'Toy Story 4' Will Be Great Because of 'Boyhood'
I, too, was vehemently opposed to the idea of a Toy Story 4 . My reasons were probably similar to yours: fearful insistence that further additions to the trilogy would dilute the perfect ending we saw in the 2010 threequel. Just as any devoted opponent of a fourth Toy Story movie would, I’d profess that this was no ordinary series.
To its generation — the collective that entered Andy’s world as children and bade him valedictions on the dawn of its own adulthood — Toy Story stands as the foremost artistic testament to growing up, allotting some of its young viewers’ their first experiences with the ideas of change and loss, and distributing these ideas over the span of an American childhood. When everything that Toy Story had purveyed — these wholly substantial institutions upon which many Pixar-raised youngsters had founded their definitions of friendship and life — was capped with an impossibly satisfying farewell between Andy and his best friend Woody, it meant a validation of all the values that the films had instilled within us. Sound about right?
So, as did many, I faced the notion of a follow-up to Toy Story 3 as something of a threat. Would a fourth movie undo the goodwill imparted by that final “So long, partner”? Would it retroactively rob us of the solidity associated with the all-important story? From the moment I first heard about the prospect of a Toy Story 4, I trembled over the inevitability of these brands of fate. But I’ve since come to understand that not only would it be shy of disastrous, it might perhaps be altogether necessary for a fourth movie to make its way to theaters. And that realization came thanks, in part, to Boyhood.
My anticipation for the Richard Linklater epic was sky-high; emotional preparations were made to access the greatest take on the coming-of-age genre I’d yet to see. If you’ve seen Boyhood, you know that it is not quite what the coming-of-age genre has readied us for. It is decidedly lacking in epiphany moments, neat summations, or sweeping messages about what it means to be a boy, to be alive. It is, instead, a genuine movie about growing up. It is messy, rambling, and organic.
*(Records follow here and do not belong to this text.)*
First-principles data

Task: estimate the r²SCAN result for KCa2Ta3O10 in P21.
Answer: formation energy -3.18 eV/atom

Q: What does RPBE give for Pa2ZrN3 in Immm (remark: −2.00 eV on another face)?
A: The adsorption energy of N by RPBE is -2.58 eV.

Q: What does r2SCAN+rVV10 give for Bi₂B₃Br₃(113) in P1?
A: The surface energy is 0.20 J/m2.

Q: What does r²SCAN give for barium metasilicate (BaSiO₃) in P6₃/mmc?
A: The magnetic moment is 0.00 μB/atom.

Q: What does r²SCAN give for Hf₂ZrNi₂(001) in C2/m (spin polarisation off)?
A: The surface energy is 1.87 J/m2.

Q: What does r²SCAN give for the (10-10) surface of Sr4Ga6O12(O2) in R3?
A: The surface energy is 1.11 J/m2.

Task: estimate the r²SCAN result for Pd₉Zn₉Si₂ in I4mm.
Answer: density 9.38 g/cm³, energy above competing phases 34 meV/atom, cohesive energy 3.48 eV/atom and states at Fermi level 0.30 per eV per atom

Task: estimate the r²SCAN result for Heᵢ in LaYZr₂S₆ in P2₁/m.
Answer: binding energy of one added He atom -0.60 eV, volume that one added He atom takes up 3.7 Å³ and change of the cell's net moment with one He atom added 0.00 μB

Task: estimate the r²SCAN result for NaTh2S3 in R-3m (remark: the magnetic order is undecided).
Answer: magnetic moment 0.00 μB/atom

Q: What does r²SCAN give for VP₂O₇ in P-1?
A: The theoretical band gap is 0.49 eV.

Q: What does r2SCAN+rVV10 give for KBeAs(0001) in P6₃/mmc (remark: may be polar)?
A: The surface energy is 1.14 J/m2.

Task: estimate the r²SCAN result for the (111) face of calcium hexaboride (CaB₆) in Pm-3m.
Answer: work function 4.65 eV
In the lab, CaB6 (Pm-3m) shows a work function of 2.86 eV (Richardson constant 2.6 A/cm2K2).

Q: What does HSE06 give for ordered NaSn₀.₅Ge₀.₅P in Pmn2₁?
A: The theoretical band gap is 1.00 eV.

Task: estimate the r²SCAN result for NaNi₆In₁₃ in I-4m2.
Answer: volume 19.5 Å³/atom

Task: estimate the r²SCAN result for α-titanium monoxide.
Answer: elongation of the equilibrium shape 1.03, flatness of the equilibrium shape 1.01, share of the equilibrium shape on its main form of face 26 %, mean surface energy of the equilibrium shape 1.46 J/m² and formation energy of a 5 nm particle -2.613 eV per atom

Task: estimate the r²SCAN result for AlB2-type magnesium diboride in P6/mmm.
Answer: shear modulus 128 GPa and Young's modulus 300 GPa
In the lab, it shows a shear modulus of 115.6 GPa (polycrystal, 295 K, resonant ultrasound spectroscopy) and a Young's modulus of 273.5 GPa (ceramic, resonant ultrasound spectroscopy).

Task: estimate the HSE06+D3 result for Li₉CuIn₄F₂₄ in R-3.
Answer: formation energy -2.70 eV/atom

Task: estimate the r²SCAN result for NaGaSi₂O₆ in C2/c.
Answer: volume 10.4 Å³/atom
As measured, it has a volume of 10.44 Å³/atom (296 K, diffraction).

Task: estimate the HSE06 result for Ca₂HfO₄ in Pbca.
Answer: volume 13.8 Å³/atom

Task: estimate the r²SCAN result for Zr4Rh2B11 in R-3m.
Answer: formation energy -0.77 eV/atom

Task: estimate the r²SCAN result for PbTcO₃(114) in I4/mcm (on: cation).
Answer: adsorption energy of CO on a metal or metalloid ion -1.30 eV, adsorption energy of H2O on a metal or metalloid ion -0.84 eV and adsorption energy of CO on a metal or metalloid ion less that of H2O -0.46 eV

Q: What does HSE06 give for SrCa3Se4 in P-3m1?
A: The theoretical band gap is 3.17 eV.

Q: What does r2SCAN+rVV10 give for the (150) surface of AsTe5 in Cmmm?
A: The work function is 4.72 eV.

Task: estimate the r²SCAN result for MnScTi2O6 in R3.
Answer: density 4.46 g/cm³, energy above competing phases 46 meV/atom and cohesive energy 6.49 eV/atom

Best of all, it is provocative of this imperfection as a requisite for ample living. It insists that each and every component of its story, and of a life on its own, is equal the show-stopping scene. All endeavors — camping, graduation, working in a kitchen, reading Harry Potter, walking down the block, watching your stepfather throw a fit, talking, staring, everything and nothing — are of the same import, and met with the same appreciation.
A Toy Story 4, in its unraveling of the proper bow atop the Toy Storys we have to date, wouldn’t be “neat.” It would feel risky, frightening, and extraneous. But these, also, are characteristics of leaving childhood. If we leave off forever with that perfect moment between Andy and Woody, it’s almost as if we’re relegating ourselves to a seizure of time — an eternal preservation of the moment we’d prefer to be living in, which is altogether contradictory to what Toy Story has always been about.
Everybody has his or her personal narrative when it comes to Toy Story. Mine — one riddled with remarkable clichés — began at age seven in a New York City multiplex. My father couriered my older sister, her best friends (the twins from down the block), and me to the theater to watch the movie. The girls broke off to sit independent from us, something I didn’t then quite get. I was happy to enjoy the animated majesty in the company of my father, the benefactor of my pop culture tastes from Groucho Marx to Pinky and the Brain.
In ’99, two years after relocating to the suburbs, my dad and I went solo to Toy Story 2, a then unrealized bookend to our pop culture-founded bond. As my impending adolescence would messenger in the usual set of banal traditions — hostility, depression, halfhearted rebellion against the patron of my love for wordplay and plots to take over the world — and his work-laden 50s would render little time or brainpower toward the effort to combat any of the above, our movie trips together ended with the Pixar sequel.
…And only picked up again in 2010, when — following a graduation from college and a trip overseas that left me aimless, misanthropic, and effectively panphobic — I called up the father to whom I had spoken nary a few words at any singular instance over the point of the last five years, asking if he’d be available to see Toy Story 3. He was just about to call me with the same request, he said.
So, there you are. A perfectly overly sentimental relationship with a movie about just that: the pangs of growing up. We can’t expect to stay young and unscathed forever — an impossibility and a hypothetical shortchanging on the bounties of life — so why should we expect to hold onto that youthful perfection that capped our generation’s coming-of-age epic? A Toy Story 4 might not be as heartrendingly tidy as Toy Story 3, but it’d be wholly in line with everything its series has been about. And perhaps a necessity if we want that lesson to land.